Meet the History Department

Say hello to some of the people you'll meet in your first year!

Lancaster's History Department is a thriving and friendly centre of historical teaching and research at the heart of the university campus.

We pride ourselves on the strong sense of community in our friendly Department. Studying with us, you will have the flexibility to select modules that fascinate you and tailor your degree to your own individual interests. Our active student society organises a fun and exciting variety of social and course-related activities throughout the year.

Below, we introduce some of the people you may meet in your first year.

Anne-Marie Mumford
Anne-Marie Mumford

First-year Co-ordinator: Anne-Marie Mumford

I am the Part I Co-ordinator for History and I will be your first point of contact in the department during your first year.

If you have any questions or problems, you can get in touch by email or phone but generally the best thing is to come to see me in my office.

If you need to talk through course options or about your seminars and lectures, I can usually help, or I can make appointments for our students to talk to Nick Radburn, First-Year Pastoral Advisor. I will also point you in the right direction if it’s someone else in the university you need to see. I often contact first-year students directly and so recommend to that they check their Lancaster inbox regularly (every day!).

Director of Studies: Nick Radburn

I am the Director of Studies for first-year History students.

You are likely to see me quite regularly during your degree.
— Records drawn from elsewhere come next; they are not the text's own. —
First-principles data

Q: What does optB86b-vdW on r2SCAN geometries give for Ta migration by the vacancy mechanism in CuAl2 in I4/mcm (on Al's site, paired with a vacancy of Al) (remark: the same calculation in r2SCAN missed its lab check)?
A: The activation energy of diffusion at a fixed vacancy concentration is 0.72 eV.

Q: What does B2GP-PLYP-D3(BJ)//ωB97X-D3(BJ) give for the gas-phase dissociative electron attachment e⁻ + GeF4(NCMe) → GeF3(NCMe) + F⁻ (NCMe: acetonitrile) (remark: not checked against measurements)?
A: The 0 K thermochemical threshold energy is 1.92 eV.

Q: What does transition-state theory on ωB97M-V//PBE0-D3(BJ) give for the gas-phase reaction Mo(O)HCl2 → MoOCl + HCl (remark: not checked against measurements; the saddle lies below the separated products; unsure, as CCSD(T) disagrees; the products need a change of spin)?
A: The lg(k∞/s⁻¹) at T = 200 °C is -9.3, the lg(k∞/s⁻¹) at T = 300 °C is -5.2 and the lg(k∞/s⁻¹) at T = 400 °C is -2.4.

Q: What does r2SCAN+rVV10 give for the reaction AlMe3 → AlMe2* + Me* (AlMe3 = trimethylaluminium) at a full inhibitor layer of bis(dimethylamino)dimethylsilane (bound by SiMe2(NMe2)2 + H* → SiC4H12N* + C2H7N; 1.8 per nm²), less one molecule per cell, on amorphous Al2O3 with 7.2×10¹⁴ OH/cm² (1.11 nm² cell) (remark: not checked against measurements; one patch of a glass that a learned potential made; the slab has a lower form)?
A: The ETS relative to the separated reactants is -1.48 eV, the ΔE‡ (from the adsorbed state) is 0.33 eV, the change in transition-state energy on inhibition, inhibited minus uninhibited, most favourable site on each surface is -0.19 eV and the final-state energy with products adsorbed, relative to reactants at infinite separation is -1.93 eV.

I am a member of the forum in which our student reps can raise issues and discuss general questions.

Students are a vital part of the History community and are involved throughout their degree. Each year elects a number of representatives and they help me understand the degree programme from a student’s perspective.

My research focuses on Atlantic history, particularly the trans-Atlantic slave trade and plantation slavery in North America and the Caribbean.
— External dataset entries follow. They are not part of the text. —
Calculated properties

(001)-oriented IrGe₄ surface (Ccce, orthorhombic), film 11.4 angstroms in thickness by HSEsol → average DOS within approximately ±0.2 eV of the Fermi level 0.339 states/eV per atom
VSiGe (P3212) by SCAN (remark: doubtful: it includes the strain energy of another functional's geometry) → energy of mixing ΔE_mix (reference states: VSi₂ and VGe₂, both in space group P6222) 32.94 meV/atom
Ni₅GaAs (P4/mmm, tetragonal) by PBEsol → calculated E_g 0.00 eV
Ca₂RuAg₃O₆ (C2/m, monoclinic) by r2SCAN (remark: not the ground state) → max. atomic spin moment m_s 1.794 Bohr magnetons
In₆TeSe₂S₁₂ (I4/m, tetragonal) by mBJ → calculated E_g 2.16 eV
Ca₃AgGa₃Sn₂ (P6̄2m, hexagonal) by PBEsol → lowest zone-centre optic mode frequency (negative when imaginary) 50.78 cm⁻¹
(101̄1)-oriented LaC₈ surface (P6/mmm, hexagonal), film 12.7 angstroms in thickness by PET-MAD-S 1.6 (machine-learned potential) → surface energy per unit area 0.83 J/m²
InAl₂Sb₃ (Pm, monoclinic), neutral antisite Sb on the In sublattice (site 2 of 2), 48-atom supercell by GW (G₀W₀@r2SCAN) (remark: doubtful) → calculated largest spacing between adjacent energy levels near the Fermi level 0.562 eV
Co₄Cu (R3̄m, rhombohedral) by PBEsol → a-axis lattice constant 2.458 Å, lattice parameter c 30.35 Å, crystallographic density D_x 9.388 g/cm3, average distance from each atom to its closest neighbor 2.421 Å, shortest interatomic distance d_min 2.412 Å
Sr₃Mn₂NiO₉ (P3̄m1, trigonal) by r2SCAN → net magnetic moment μ 0.45 μB per atom
Sc₂Ru₃Al (Cmmm, orthorhombic) by LDA → average DOS within approximately ±0.2 eV of the Fermi level 0.877 states/eV per atom
InGa3Al4As8 (C2), neutral Ga-on-Al antisite (site 3 of 3), 32-atom cell by HSE06 → calculated largest spacing between adjacent energy levels near the Fermi level 1.615 eV, calculated gap between the highest occupied and lowest unoccupied levels 1.615 eV
(010)-oriented Zr₂Ta₃Ge₄ surface (P2₁/c, monoclinic), film 13.9 angstroms in thickness by HSE12 → average DOS within approximately ±0.2 eV of the Fermi level 0.268 states/eV per atom
Rh₂ZnIn₂ (P4/mbm, tetragonal) by vdW-DF3-opt1 → average DOS within approximately ±0.2 eV of the Fermi level 0.418 states/eV per atom
K2NiF4-type calcium orthogermanate by SevenNet-l3i5 (machine-learned potential) → cell volume per atom 12.1 Å³/atom; vs measured: Ca2GeO4 (Pnma): volume 14.46 Å³/atom (295 K, diffraction)
La3RuSn (P21/m) by r2SCAN (remark: doubtful: it includes the strain energy of another functional's geometry) → E_form -0.57 eV per atom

My current project studies slave trading merchants in Britain, Africa, and the Americas, and explores how their profit-motivated decisions shaped the lives of the people who they bought as captives and sold as slaves.

I am developing a 3D model of a slave ship in collaboration with an international team of scholars. These digital and textual sources underpin my undergraduate modules at Lancaster, one of which examines the trans-Atlantic slave trade’s long history, and another that examines the intertwined histories of slavery and freedom in colonial America.

Nick Radburn
Dr Nicholas Radburn
Sarah White
Dr Sarah White

Pastoral Tutor: Sarah White

I am the Pastoral Adviser for first-year History students.
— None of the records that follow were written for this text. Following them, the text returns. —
First-principles data

HfAuCu4 (F-43m), +2% biaxial strain in the (001) plane; DFT-HSE06; calculated VBM–CBM gap 0.00 eV
LaPbSbO6 (#149), at 5 GPa; evGW0@PBEsol; calculated VBM–CBM gap 3.97 eV
Ba2MgSe3 (#71); DFT-HSE06 (remark: doubtful: two programs disagree under PBEsol); calculated VBM–CBM gap 2.79 eV
La2GeMoO8 (#82), +0.8% biaxial strain in the (001) plane; revM06; calculated VBM–CBM gap 6.05 eV
BeZn3Te4 (#121), -1% biaxial strain in the (001) plane; DSH; calculated VBM–CBM gap 3.02 eV
Hf4RuAl (#97); AM05; calculated VBM–CBM gap 0.00 eV
Ba2ZnAgN (#123); DFT-HSE06; calculated VBM–CBM gap 0.00 eV
Be2C3 (#58), +3.6% uniaxial strain along [010], other dimensions held; DFT-r2SCAN; calculated VBM–CBM gap 1.19 eV
AcBr2I (#63); DFT-HSE06; calculated VBM–CBM gap 3.79 eV
RbTlPb2Cl6 (R3); DFT-r2SCAN; calculated VBM–CBM gap 3.39 eV
Hf3SSe4Te (#156), +1% uniaxial strain along [11-20]; LAK; calculated VBM–CBM gap 0.00 eV
bismuth sulphide (#15); r²SCAN+D3(BJ); calculated VBM–CBM gap 1.25 eV; vs experiment: Bi2S3 (orthorhombic, Pnma): band gap 1.25 eV
CsRbH2Br4 (#97), on the lattice of CsRbH2Cl4; WC; calculated VBM–CBM gap 4.82 eV
ZnGa4P4S (#160); DD-PBE0; calculated VBM–CBM gap 2.21 eV
TiOs (#166); DFT-r2SCAN; calculated VBM–CBM gap 0.00 eV; vs experiment: TiOs (B2, Pm-3m): band gap 0 eV (a metal, no gap)
HfTiSe3S (#5); HISS; calculated VBM–CBM gap 1.01 eV
In5P2AsSb2 (#119); SCAN0; calculated VBM–CBM gap 0.98 eV
IrRu7 (#225); HSE03; calculated VBM–CBM gap 0.00 eV
HfPtS3Se (#8); DFT-r2SCAN; calculated VBM–CBM gap 0.52 eV
ZnGaNO (Pca21); AK13; calculated VBM–CBM gap 2.30 eV
ZnN2F2 (C2/m), at 2 GPa; HSE06+D3(BJ); calculated VBM–CBM gap 7.50 eV
H2GaCl5 (#1); rVV10; calculated VBM–CBM gap 3.75 eV
MgZnIn4O8 (#216), -0.75% uniaxial strain along [111]; vdW-DF-cx; calculated VBM–CBM gap 1.64 eV
Hf2GeS4Se2 (Cm); HSE06+D3(BJ); calculated VBM–CBM gap 0.85 eV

I meet with students who have any questions or concerns during the first year of their degree, so I have the pleasure of meeting a wide range of students and hearing about their experiences studying history.

My research looks at the intersection of law and religion. I study this primarily through the works of the canon lawyers of twelfth- and thirteenth-century England and how these writers achieved practical solutions for the problems of their day by using the increasingly specialised legal knowledge.

My forthcoming book argues that court procedure, based on Roman law and tempered by the canonists, became a guiding force and vehicle for argument in dispute resolution.

History Lecturer: Deborah Sutton

I teach a first-year module called ‘Histories of Violence: How Imperialism Made the Modern World’.

We explore the relationship between Britain’s imperial past and the present, from slavery in the late-eighteenth century to the anti-colonial movements in South-East Asia and East Africa in the 1950s and 1960s.

Through lectures and seminar discussions, we think about the social, cultural and economic histories and legacies of Empire. For example, what is the relationship between imperial culture and the illegalisation of homosexuality? What are the legacies of the economic systems and cultures of consumption that developed from the Trans-Atlantic slave trade? How did ideas of ‘race’ and ‘racial difference’ gain scientific and popular credibility among white populations in the nineteenth century?

I also teach a second and third-year optional course on Gandhi’s role in the Indian freedom movement. We look at Gandhi’s biography and political career in South Africa and India. Students have the chance to study Gandhian philosophies of resistance and selfhood and considers how his ideas were put into action, by him and by others, in the Indian struggle for independence.